[EAS] CMAS
Lowell Kiesow
lkiesow at kplu.org
Tue Jan 15 00:52:23 CST 2013
The wireless carriers don't want people doing that because the amount
of simultaneous traffic can overload their network. As we learned
the hard way during tsunami alerts, the NWS doesn't have enough web
server capacity either. We saw the same thing here during the Amber
alert via CMAS last week. The Amber web portals were useless for
some time after the alert went out. CMAS, at least right now, is so
effective at generating interest that the consequences of system
overloads are very real. Hence the wording "check local media" was
very deliberate to try and avoid these problems. Maybe revising the
phrase to "check local radio & TV" might be more effective.
However, there needs to be a better mechanism to get detailed info
to broadcasters without congestion. During the Amber, our news staff
had trouble getting information for broadcast. They finally got it
from Total Traffic, who likely got it from the WA State Department of
Transportation. Because of the problems described above, there was
no other source, and we didn't get an EAS until 20 to 30 minutes later.
At 07:28 PM 1/14/2013, you wrote:
>Hi Bob,
>
>For weather related alerts, how about an embedded hot link in the CMAS
>message pointing towards the local WFO for that county?
--------------------
- **Required work**:
#1 Using the email about CMAS alerts, explain why the wording "check local media" was chosen. Keep the explanation to one to three sentences.
#2 According to the email about CMAS alerts, from whom did the news staff finally get information during the Amber alert?

- **Extracted records**:
--------------------
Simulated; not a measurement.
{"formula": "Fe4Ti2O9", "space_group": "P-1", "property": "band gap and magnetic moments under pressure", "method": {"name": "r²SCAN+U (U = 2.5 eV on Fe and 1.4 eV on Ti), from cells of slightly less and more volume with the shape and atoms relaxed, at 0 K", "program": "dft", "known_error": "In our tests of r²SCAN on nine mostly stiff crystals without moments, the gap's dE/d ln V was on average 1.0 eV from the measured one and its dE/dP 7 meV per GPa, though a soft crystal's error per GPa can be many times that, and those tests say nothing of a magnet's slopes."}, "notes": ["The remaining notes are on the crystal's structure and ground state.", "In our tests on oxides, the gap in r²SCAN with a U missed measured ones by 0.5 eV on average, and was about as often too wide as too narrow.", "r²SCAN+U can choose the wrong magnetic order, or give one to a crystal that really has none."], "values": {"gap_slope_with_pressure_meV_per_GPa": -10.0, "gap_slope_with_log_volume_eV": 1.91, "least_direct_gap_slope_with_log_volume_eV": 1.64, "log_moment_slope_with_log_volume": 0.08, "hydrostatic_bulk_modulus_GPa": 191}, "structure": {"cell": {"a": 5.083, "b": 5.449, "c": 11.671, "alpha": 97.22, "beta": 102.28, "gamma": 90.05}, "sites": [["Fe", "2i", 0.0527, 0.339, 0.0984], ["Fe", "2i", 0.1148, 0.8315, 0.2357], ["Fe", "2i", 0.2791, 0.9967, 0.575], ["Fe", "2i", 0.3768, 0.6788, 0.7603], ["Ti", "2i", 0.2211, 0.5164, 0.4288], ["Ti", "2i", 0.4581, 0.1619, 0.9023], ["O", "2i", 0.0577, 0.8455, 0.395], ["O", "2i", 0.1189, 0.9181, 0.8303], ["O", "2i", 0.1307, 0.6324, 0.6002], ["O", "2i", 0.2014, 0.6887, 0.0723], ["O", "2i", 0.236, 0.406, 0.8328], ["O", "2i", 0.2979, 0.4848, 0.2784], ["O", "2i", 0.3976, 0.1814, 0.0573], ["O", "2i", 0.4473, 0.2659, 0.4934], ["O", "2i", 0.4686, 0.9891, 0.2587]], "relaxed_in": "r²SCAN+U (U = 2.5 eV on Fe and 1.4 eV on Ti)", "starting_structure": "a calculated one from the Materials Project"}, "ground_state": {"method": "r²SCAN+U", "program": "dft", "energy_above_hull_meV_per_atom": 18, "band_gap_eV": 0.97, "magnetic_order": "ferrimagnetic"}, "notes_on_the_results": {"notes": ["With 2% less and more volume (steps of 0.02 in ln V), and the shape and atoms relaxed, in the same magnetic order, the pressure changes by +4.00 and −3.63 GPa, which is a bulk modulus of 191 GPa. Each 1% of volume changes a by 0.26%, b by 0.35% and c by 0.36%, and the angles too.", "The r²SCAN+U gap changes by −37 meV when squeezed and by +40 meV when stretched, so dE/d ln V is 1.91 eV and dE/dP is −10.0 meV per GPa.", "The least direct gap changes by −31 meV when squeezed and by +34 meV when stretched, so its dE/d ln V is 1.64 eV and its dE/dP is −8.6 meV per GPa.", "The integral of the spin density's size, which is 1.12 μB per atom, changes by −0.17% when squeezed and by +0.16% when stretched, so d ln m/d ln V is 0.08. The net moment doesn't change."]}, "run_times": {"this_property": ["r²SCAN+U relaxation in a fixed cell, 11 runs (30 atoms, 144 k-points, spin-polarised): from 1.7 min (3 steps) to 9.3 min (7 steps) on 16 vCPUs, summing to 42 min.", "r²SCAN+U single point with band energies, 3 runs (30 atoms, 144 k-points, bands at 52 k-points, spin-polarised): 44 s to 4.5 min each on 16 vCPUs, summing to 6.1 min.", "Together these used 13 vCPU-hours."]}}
--------------------
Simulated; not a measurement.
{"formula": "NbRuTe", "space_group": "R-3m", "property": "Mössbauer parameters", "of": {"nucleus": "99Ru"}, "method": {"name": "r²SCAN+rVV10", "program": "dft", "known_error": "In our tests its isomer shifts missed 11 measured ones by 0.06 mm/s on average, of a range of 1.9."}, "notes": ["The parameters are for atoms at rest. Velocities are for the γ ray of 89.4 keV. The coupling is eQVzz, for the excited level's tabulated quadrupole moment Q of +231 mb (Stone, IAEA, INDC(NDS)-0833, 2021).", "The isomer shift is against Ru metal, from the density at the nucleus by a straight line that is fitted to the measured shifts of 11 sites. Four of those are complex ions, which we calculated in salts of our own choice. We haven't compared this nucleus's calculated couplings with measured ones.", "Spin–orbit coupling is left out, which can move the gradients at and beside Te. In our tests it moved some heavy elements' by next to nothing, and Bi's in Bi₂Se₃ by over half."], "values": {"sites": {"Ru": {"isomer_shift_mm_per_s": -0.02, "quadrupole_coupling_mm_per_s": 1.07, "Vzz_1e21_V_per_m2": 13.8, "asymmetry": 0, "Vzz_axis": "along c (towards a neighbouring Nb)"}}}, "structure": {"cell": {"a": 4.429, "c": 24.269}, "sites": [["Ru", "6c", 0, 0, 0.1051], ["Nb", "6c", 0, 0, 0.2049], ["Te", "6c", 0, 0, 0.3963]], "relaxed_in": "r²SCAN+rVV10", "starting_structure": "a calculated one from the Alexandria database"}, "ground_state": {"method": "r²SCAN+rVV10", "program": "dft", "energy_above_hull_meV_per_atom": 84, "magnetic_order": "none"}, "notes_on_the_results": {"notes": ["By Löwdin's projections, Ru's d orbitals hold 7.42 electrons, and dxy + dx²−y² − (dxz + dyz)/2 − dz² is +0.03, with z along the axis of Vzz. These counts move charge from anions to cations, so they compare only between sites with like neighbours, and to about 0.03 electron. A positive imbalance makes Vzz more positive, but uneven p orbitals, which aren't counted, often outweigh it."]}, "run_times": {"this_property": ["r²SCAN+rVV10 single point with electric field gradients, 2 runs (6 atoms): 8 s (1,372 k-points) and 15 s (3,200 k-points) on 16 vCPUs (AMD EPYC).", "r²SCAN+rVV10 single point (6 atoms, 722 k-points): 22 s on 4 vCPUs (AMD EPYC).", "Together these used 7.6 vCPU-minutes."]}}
--------------------
- **Per-task outputs**:
#1 The wording was deliberately chosen to try to avoid system overloads. CMAS is so effective at generating interest that the consequences of such overloads are very real, and the wireless carriers' networks can be overloaded by simultaneous traffic, while the NWS lacks enough web server capacity.

#2 Total Traffic.